• PROBLEM STATEMENT:
Which lines in the listing below contain "MACE"? Copy each of them.

• STUDY MATERIAL:
- Opening Delimiter -

Calculated properties

[r²SCAN] Tl₂ZrF₆ (P3̄m1): volume per atom = 17.3 A^3/atom
[PET-OMat-S (machine-learned potential)] Ti₃NbRu (R3m): volume per atom = 16.3 A^3/atom
[PET-OMAD-S (machine-learned potential)] Li₂BaMg₂Ga₂ (R3̄m): lowest zone-center optical phonon frequency (negative if imaginary) = 61.35 cm^-1
[rVV10] Ba₂AsPS₆ (R3): electron band mass = 0.36 mₑ
[optB88-vdW] ZnSiN₂ (R3m): bulk modulus = 168 GPa
[GGA-PBEsol] Nb₄Au₃ (P6/mmm), keeping the Nb₄Cu₃ lattice (remark: doubtful): electronic density of states near the Fermi level (within about 0.2 eV) = 0.705 states/eV per atom
[PET-OMAD-S (machine-learned potential)] Pb2SeTe (Pmmn): formation energy from the elements = -0.44 eV/atom
[rVV10] HfPt₄S₁₀ (C2/m): volume per atom = 20.3 A^3/atom
[GGA-PBEsol] Hf₂GaN (P6₃/mmc), under uniaxial strain of +0.5% in the [11̄00] direction: electronic density of states near the Fermi level (within about 0.2 eV) = 0.296 states/eV per atom, ΔE vs. the undeformed cell = 0.296 meV per atom, σ_uniaxial (tensile > 0) = 1.281 GPa
[r²SCAN] In₂Ga₂S₂TeSe (Pm) (remark: doubtful: it relaxed to a cell whose proportions differ from the given one's by over 8%): volume per atom = 26.8 A^3/atom
[r2SCAN+rVV10] Pb₂Fe₂OS₂F₂ (I4/mmm), under biaxial strain of -1% in the (001) plane (remark: doubtful: the run may have ended in a false, metastable or unconverged electronic or spin state): electronic density of states near the Fermi level (within about 0.2 eV) = 0.223 states/eV per atom, near-EF spin polarization = -99.41 %
[GGA-PBEsol] HfTiNbGe (P4mm): second-order elastic constant C13 = 103.6 GPa, second-order elastic constant C33 = 225.6 GPa, second-order elastic constant C44 = 74.30 GPa, Poisson's ratio νH in the Hill approximation = 0.334, aggregate compressional wave velocity VP = 4.743 km/s, polycrystalline transverse sound velocity = 2.366 km/s
[DFT-LDA] La₂AgF₈ (C2/m): volume per atom = 15.3 A^3/atom
[GGA-PBEsol] Cd₃Se₂Te (P3m1), under biaxial strain of +1.5% in the (0001) plane: lowest zone-center optical phonon frequency (negative if imaginary) = 19.26 cm^-1
[HSE] Sc₂InN₃ (P3̄m1): computed min. direct gap = 3.311 eV
[r²SCAN] Sc₂HfIr₂ (P3̄m1), +2.25% strain along the [112̄0] axis, no transverse cell relaxation: mean NN distance = 2.761 Å, shortest center-to-vertex distance in the Sc coordination polyhedron = 2.792 Å, longest Sc bond length in the first coordination shell = 3.276 Å
[AM05] Rb₅AuI₄ (I4/mmm): volume per atom = 50.4 A^3/atom
[MACE-MPA-0+D3(BJ) (machine-learned potential)] Ag₂Zn₂TeO₆ (C2/m), pressure: 16 GPa (remark: without LO-TO splitting): ω_max(Γ) = 657 cm^-1
[r2SCAN+SOC] Au₂Cu₂In (C2/m): formation energy from the elements = -0.08 eV/atom
[HSE] FeCoSi₄ (I422): bulk modulus = 210 GPa
[HISS] InGa3PSb3 (P3m1): volume per atom = 27.6 A^3/atom
[r2SCAN+rVV10] Ca₂AgAlTe₄ (I4̄2m): formation energy from the elements = -0.94 eV/atom
[PET-OMAD-S (machine-learned potential)] Li3NbO4 (I4/mmm), at 6 GPa: volume per atom = 8.4 A^3/atom [lab value: Li3NbO4 (C2/m) at ambient pressure: volume 9.48 Å³/atom (300 K, diffraction)]
[MACE-MPA-0 (machine-learned potential)] Cu2MgSiSe2Te2 (Fmm2): formation energy from the elements = -0.41 eV/atom
[PET-OMat-S (machine-learned potential)] BaRhCoP₂ (I4̄m2): formation energy from the elements = -0.89 eV/atom
[HSE] CsRbMg₃SiAs₄ (P2): computed bandgap energy = 1.74 eV
[PET-OMAD-S (machine-learned potential)] Zr₃In (P6₃/mmc): VRH shear modulus G = 41.68 GPa, E_VRH = 109.7 GPa, second-order elastic constant C11 = 153.9 GPa, second-order elastic constant C12 = 79.36 GPa, second-order elastic constant C13 = 63.36 GPa, second-order elastic constant C33 = 174.0 GPa
[GGA-PBEsol] Mg2BeZnS4 (R3m): formation energy from the elements = -1.12 eV/atom
[r²SCAN] B4AsP3 (Cm): empirical Vickers hardness estimate = 24.91 GPa, aggregate compressional wave velocity VP = 10.30 km/s, polycrystalline transverse sound velocity = 6.759 km/s, θD^el = 959.2 K
[QSGW] CaMnF₆ (R3̄m): computed bandgap energy = 8.45 eV
[HISS] ScPt₂Zn₃ (P6/mmm): computed bandgap energy = 0.00 eV
[GGA-PBEsol] SrNiF6 (R-3m), at 4 GPa: lowest zone-center optical phonon frequency (negative if imaginary) = -69.00 cm^-1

- Closing Delimiter -

• YOUR SOLUTION:
[MACE-MPA-0+D3(BJ) (machine-learned potential)] Ag₂Zn₂TeO₆ (C2/m), pressure: 16 GPa (remark: without LO-TO splitting): ω_max(Γ) = 657 cm^-1
[MACE-MPA-0 (machine-learned potential)] Cu2MgSiSe2Te2 (Fmm2): formation energy from the elements = -0.41 eV/atom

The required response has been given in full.